The reckoning comes with the next major release: when the painstakingly cobbled-together workarounds implode during the upgrade, today’s ‘quick fix’ becomes tomorrow’s financial disaster.
The reason: a title as valuable as a chocolate penny
The problem is rarely a lack of talent. It is the lack of authority. A platform owner who isn’t allowed to say ‘no’ is not a decision-maker – he is an extremely expensive waiter taking orders.
ServiceNow is too complex to be shaped by whoever writes the most persistent emails or shouts the loudest in the corridor. Anyone who wants to lead the platform needs ‘organisational muscle’ – not just a thick skin.
The solution: From being driven by circumstances to taking control
A strong Platform Owner, as I prepare them in my coaching sessions, has three superpowers:
- Political backbone: He can stand up to a division head without the latter immediately instigating a palace coup.
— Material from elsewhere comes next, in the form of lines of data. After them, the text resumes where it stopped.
Computed values

Calculations on a nanosheet of BiSbTe3 (#166) (1-layer slab) with LDA yield an electron affinity of 4.5 eV.
With optB88-vdW, we obtain for TlBiSeTe(11-20) surface (#160) (4.4 Å thick film) an electron affinity of 3.7 eV.
With PBEsol, we obtain for SrCaSbI(110) surface (#123) (16.5 Å thick film) an electron affinity of 3.2 eV.
Calculations on a sheet of W2S3Te (Pmn21) (2 layers) with LDA (remark: doubtful) yield an electron affinity of 5.3 eV.
Calculations on Ga3P2As(100) surface (#119) (5.8 Å thick film) with PBEsol yield an electron affinity of 5.0 eV.
With PBE, we obtain for the (010) surface of Mg2ZnO3 (Immm) (6.4 Å film) an electron affinity of 2.7 eV.
Calculations on a nanosheet of GeBiSbTe4 (#160) (number of layers: 2) with MS2 (remark: doubtful) yield an electron affinity of 4.2 eV.
With PBE+D4, we obtain for CsCNO(100) surface (#62) (11.7 Å thick film) an electron affinity of 1.3 eV.
With PBE, we obtain for ordered Si0.5Ge0.5(11-20) surface (#156) (6.0 Å film with H-terminated surfaces) an electron affinity of 3.2 eV.
With HSE06@PBE, we obtain for M'-YTaO4(010) surface (5.4 Å thick film) an electron affinity of 2.3 eV.
With PBEsol, we obtain for a nanosheet of BiSb3Te4Se2 an electron affinity of 4.5 eV.
Calculations on AlN(110) surface (#216) (15.5 Å thick film) with r²SCAN yield an electron affinity of 2.5 eV. As measured, AlN (wurtzite, P63mc) has an electron affinity of 1.9 eV (298 K).
With r²SCAN+D3(BJ), we obtain for the (001) surface of rock-salt CsCl (Fm-3m) (3.5 Å film) an electron affinity of 0.7 eV.
With PBE0@PBE, we obtain for GaAlB2N4(010) surface (#8) (4.2 Å thick film) an electron affinity of 3.2 eV.
Calculations on a nanosheet of In5GaSe6 (#8) (1-layer slab) with PBE+D3(BJ) (remark: doubtful) yield an electron affinity of 4.4 eV.
With PBE, we obtain for LiAgF2(100) surface (#31) (9.4 Å thick film) an electron affinity of 4.8 eV.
We ran r2SCAN+rVV10 on PuZrSb (space group I4/mmm, No. 139) and found that its maximum local magnetic moment is 5.31 μB, its μ<sub>0M</sub> is 0.93 T, its absolute DOS spin polarization at E<sub>F</sub> is 38 % and its energy by which FM order is favored over the best competing order is 15 meV per magnetic atom.
We ran r2SCAN meta-GGA on CeAgSi (space group P-62m) and found that its maximum local magnetic moment is 0.93 μB, its μ<sub>0M</sub> is 0.00 T, its absolute DOS spin polarization at E<sub>F</sub> is 0.0 % and its energy by which FM order is favored over the best competing order is -24 meV per magnetic atom.
We ran r2SCAN meta-GGA on Nd3Sc4Mg13 (space group P4mm) (remark: 4f moments left out; the magnetic order is undecided) and found that its maximum local magnetic moment is 0.36 μB, its μ<sub>0M</sub> is 0.06 T, its absolute DOS spin polarization at E<sub>F</sub> is 19 % and its energy by which FM order is favored over the best competing order is 1 meV per magnetic atom.
We ran r2SCAN meta-GGA on KNb<sub>2</sub>O<sub>4</sub> (space group Pmm2, No. 25) and found that its maximum local magnetic moment is 0.09 μB, its μ<sub>0M</sub> is 0.03 T, its absolute DOS spin polarization at E<sub>F</sub> is 35 % and its energy by which FM order is favored over the best competing order is 10 meV per magnetic atom.
When SrScSb (space group P4/nmm, No. 129) is calculated with r2SCAN+rVV10, the maximum local magnetic moment is 0.80 μB, the μ<sub>0M</sub> is 0.22 T, the absolute DOS spin polarization at E<sub>F</sub> is 23 % and the energy by which FM order is favored over the best competing order is 8.2 meV per magnetic atom.
We ran r2SCAN+rVV10 on Na<sub>2</sub>Ca<sub>2</sub>Eu (space group P-3m1, No. 164) (remark: the magnetic order is undecided) and found that its maximum local magnetic moment is 7.35 μB, its μ<sub>0M</sub> is 0.00 T, its absolute DOS spin polarization at E<sub>F</sub> is 0.0 % and its energy by which FM order is favored over the best competing order is 0.0 meV per magnetic atom.
When CrB-type LaGa (space group Cmcm) is calculated with r2SCAN+rVV10 (remark: the magnetic order is undecided), the maximum local magnetic moment is 0.04 μB, the μ<sub>0M</sub> is 0.02 T, the absolute DOS spin polarization at E<sub>F</sub> is 47 % and the energy by which FM order is favored over the best competing order is 0.9 meV per magnetic atom.
We ran r2SCAN meta-GGA on Co<sub>2</sub>ZrPb (space group Fm-3m, No. 225) and found that its maximum local magnetic moment is 1.27 μB, its μ<sub>0M</sub> is 0.36 T, its absolute DOS spin polarization at E<sub>F</sub> is 89 % and its energy by which FM order is favored over the best competing order is 109 meV per magnetic atom.
We ran DFT (PBE) on Pa<sub>3</sub>U (space group Pm-3m, No. 221) and found that its maximum local magnetic moment is 1.53 μB, its μ<sub>0M</sub> is 0.00 T, its absolute DOS spin polarization at E<sub>F</sub> is 0.0 % and its energy by which FM order is favored over the best competing order is -34 meV per magnetic atom.
We ran r2SCAN+U on CsRbCo2O4 (space group I-4) and found that its maximum local magnetic moment is 2.73 μB, its μ<sub>0M</sub> is 0.00 T and its energy by which FM order is favored over the best competing order is -282 meV per magnetic atom.
We ran r2SCAN meta-GGA on La<sub>4</sub>In<sub>3</sub>Te (space group Pm-3m, No. 221) and found that its maximum local magnetic moment is 0.30 μB, its μ<sub>0M</sub> is 0.04 T, its absolute DOS spin polarization at E<sub>F</sub> is 4 % and its energy by which FM order is favored over the best competing order is 16 meV per magnetic atom.
When Y5Ni2Sn (space group I4/mcm) is calculated with r2SCAN meta-GGA, the maximum local magnetic moment is 0.04 μB, the μ<sub>0M</sub> is 0.02 T and the absolute DOS spin polarization at E<sub>F</sub> is 0.0 %.
When GeW<sub>6</sub>Mo<sub>12</sub>Se<sub>36</sub> (space group P-3m1, No. 164) is calculated with r2SCAN+rVV10 (remark: the magnetic order is undecided), the maximum local magnetic moment is 0.24 μB, the μ<sub>0M</sub> is 0.02 T and the absolute DOS spin polarization at E<sub>F</sub> is 50 %.
When Nb<sub>2</sub>SeS<sub>3</sub> (space group Pm, No. 6) is calculated with r2SCAN+rVV10, the maximum local magnetic moment is 0.45 μB, the μ<sub>0M</sub> is 0.00 T and the energy by which FM order is favored over the best competing order is -6 meV per magnetic atom.
When low-temperature Mn<sub>4</sub>Al<sub>11</sub> is calculated with r2SCAN meta-GGA, the maximum local magnetic moment is 2.62 μB, the μ<sub>0M</sub> is 0.12 T and the absolute DOS spin polarization at E<sub>F</sub> is 10 %.
We ran r2SCAN meta-GGA on NpIr2Si2 (space group I4/mmm) (remark: the magnetic order is undecided) and found that its maximum local magnetic moment is 3.62 μB, its μ<sub>0M</sub> is 0.00 T, its absolute DOS spin polarization at E<sub>F</sub> is 0.0 % and its energy by which FM order is favored over the best competing order is -2 meV per magnetic atom.
We ran r2SCAN meta-GGA on GdNbB<sub>4</sub> (space group P6/mmm, No. 191) and found that its maximum local magnetic moment is 7.00 μB, its μ<sub>0M</sub> is 1.29 T, its absolute DOS spin polarization at E<sub>F</sub> is 12 % and its energy by which FM order is favored over the best competing order is 6 meV per magnetic atom.
When tetragonal URh2B2C (space group I4/mmm, No. 139) is calculated with r2SCAN meta-GGA (remark: the magnetic order is undecided), the maximum local magnetic moment is 1.99 μB, the μ<sub>0M</sub> is 0.00 T, the absolute DOS spin polarization at E<sub>F</sub> is 0.0 % and the energy by which FM order is favored over the best competing order is 0.0 meV per magnetic atom.
When CeNiGa<sub>2</sub> (space group Cmmm, No. 65) is calculated with BEEF-vdW (remark: the magnetic order is undecided), the maximum local magnetic moment is 0.82 μB, the μ<sub>0M</sub> is 0.13 T, the absolute DOS spin polarization at E<sub>F</sub> is 56 % and the energy by which FM order is favored over the best competing order is -4 meV per magnetic atom.
When La<sub>3</sub>YSb<sub>2</sub> (space group P-4m2, No. 115) is calculated with r2SCAN+rVV10, the maximum local magnetic moment is 0.16 μB, the μ<sub>0M</sub> is 0.03 T and the energy by which FM order is favored over the best competing order is 3 meV per magnetic atom.
We ran r2SCAN meta-GGA on hexagonal GdPdAl and found that its maximum local magnetic moment is 7.12 μB, its μ<sub>0M</sub> is 1.42 T, its absolute DOS spin polarization at E<sub>F</sub> is 6 % and its energy by which FM order is favored over the best competing order is 1 meV per magnetic atom.
We ran r2SCAN meta-GGA on LaMgNi<sub>4</sub> (space group F-43m, No. 216) and found that its maximum local magnetic moment is 0.24 μB, its μ<sub>0M</sub> is 0.10 T, its absolute DOS spin polarization at E<sub>F</sub> is 58 % and its energy by which FM order is favored over the best competing order is 6 meV per magnetic atom.
When CoIrGa<sub>2</sub> (space group Fm-3m, No. 225) is calculated with r2SCAN meta-GGA, the maximum local magnetic moment is 1.23 μB, the μ<sub>0M</sub> is 0.00 T, the absolute DOS spin polarization at E<sub>F</sub> is 0.0 % and the energy by which FM order is favored over the best competing order is -91 meV per magnetic atom.
Experiment gives UIr2Si2 (P4/nmm) an ordered moment of 0.1 μB (CaBe2Ge2 type, for U, neutron diffraction). We ran r2SCAN meta-GGA on UIr<sub>2</sub>Si<sub>2</sub> (space group P4/nmm, No. 129) and found that its maximum local magnetic moment is 2.17 μB, its μ<sub>0M</sub> is 0.00 T, its absolute DOS spin polarization at E<sub>F</sub> is 0.0 % and its energy by which FM order is favored over the best competing order is -38.8 meV per magnetic atom.
We ran HSE06 hybrid DFT on Eu<sub>2</sub>PaO<sub>4</sub>Cl (space group P4/mmm, No. 123) and found that its maximum local magnetic moment is 6.69 μB, its μ<sub>0M</sub> is 1.19 T and its energy by which FM order is favored over the best competing order is 0.0 meV per magnetic atom.
Experimentally, ThMn2Si2 (I4/mmm) has an ordered moment of 1.75 μB (tetragonal, for Mn). We ran DFT (PBE) on ThMn2Si2 (space group I4/mmm) and found that its maximum local magnetic moment is 1.75 μB, its μ<sub>0M</sub> is 0.00 T, its absolute DOS spin polarization at E<sub>F</sub> is 0.0 % and its energy by which FM order is favored over the best competing order is -22 meV per magnetic atom.
When Fe<sub>5</sub>Sb<sub>4</sub> (space group Imm2, No. 44) is calculated with r2SCAN meta-GGA, the maximum local magnetic moment is 2.79 μB, the μ<sub>0M</sub> is 0.89 T, the absolute DOS spin polarization at E<sub>F</sub> is 27 % and the energy by which FM order is favored over the best competing order is 27 meV per magnetic atom.
When Mn2B (space group I4/mcm) is calculated with DFT (PBE), the maximum local magnetic moment is 0.82 μB, the μ<sub>0M</sub> is 0.00 T, the absolute DOS spin polarization at E<sub>F</sub> is 0.0 % and the energy by which FM order is favored over the best competing order is -10 meV per magnetic atom.
When ZrFe<sub>2</sub>CP (space group Cmcm, No. 63) is calculated with r2SCAN meta-GGA, the maximum local magnetic moment is 1.71 μB, the μ<sub>0M</sub> is 0.00 T, the absolute DOS spin polarization at E<sub>F</sub> is 0.0 % and the energy by which FM order is favored over the best competing order is -85 meV per magnetic atom.
When CoNiGaGe (space group P2<sub>1</sub>, No. 4) is calculated with r2SCAN meta-GGA (remark: the magnetic order is undecided), the maximum local magnetic moment is 0.39 μB, the μ<sub>0M</sub> is 0.00 T, the absolute DOS spin polarization at E<sub>F</sub> is 0.0 % and the energy by which FM order is favored over the best competing order is -3 meV per magnetic atom.
We ran r2SCAN meta-GGA on CaLa (space group P4/mmm, No. 123) (remark: the magnetic order is undecided) and found that its maximum local magnetic moment is 0.14 μB, its μ<sub>0M</sub> is 0.03 T, its absolute DOS spin polarization at E<sub>F</sub> is 3 % and its energy by which FM order is favored over the best competing order is 1 meV per magnetic atom.
We ran r2SCAN meta-GGA on NpPd<sub>2</sub>Si<sub>2</sub> (space group I4/mmm, No. 139) and found that its maximum local magnetic moment is 3.72 μB, its μ<sub>0M</sub> is 0.00 T, its absolute DOS spin polarization at E<sub>F</sub> is 0.0 % and its energy by which FM order is favored over the best competing order is -28 meV per magnetic atom.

- The gift of translation: He hears a vague business complaint and translates it into clean platform standards, rather than butchering the architecture with custom code.
- The two-year perspective: He doesn’t think about how to placate the stakeholder for this week, but how the system will still be able to function in two years’ time.
Conclusion: Strategy or wish list?
The role of the platform owner is to drive the digital transformation of the entire organisation – not just to tick items off the IT department’s wish list.
If your platform owner is only there to keep everyone happy, they will fail. They need the power to make real decisions.
The key question is: Is your Platform Owner allowed to steer the ship, or is he merely busy plugging the holes that others are drilling in the hull?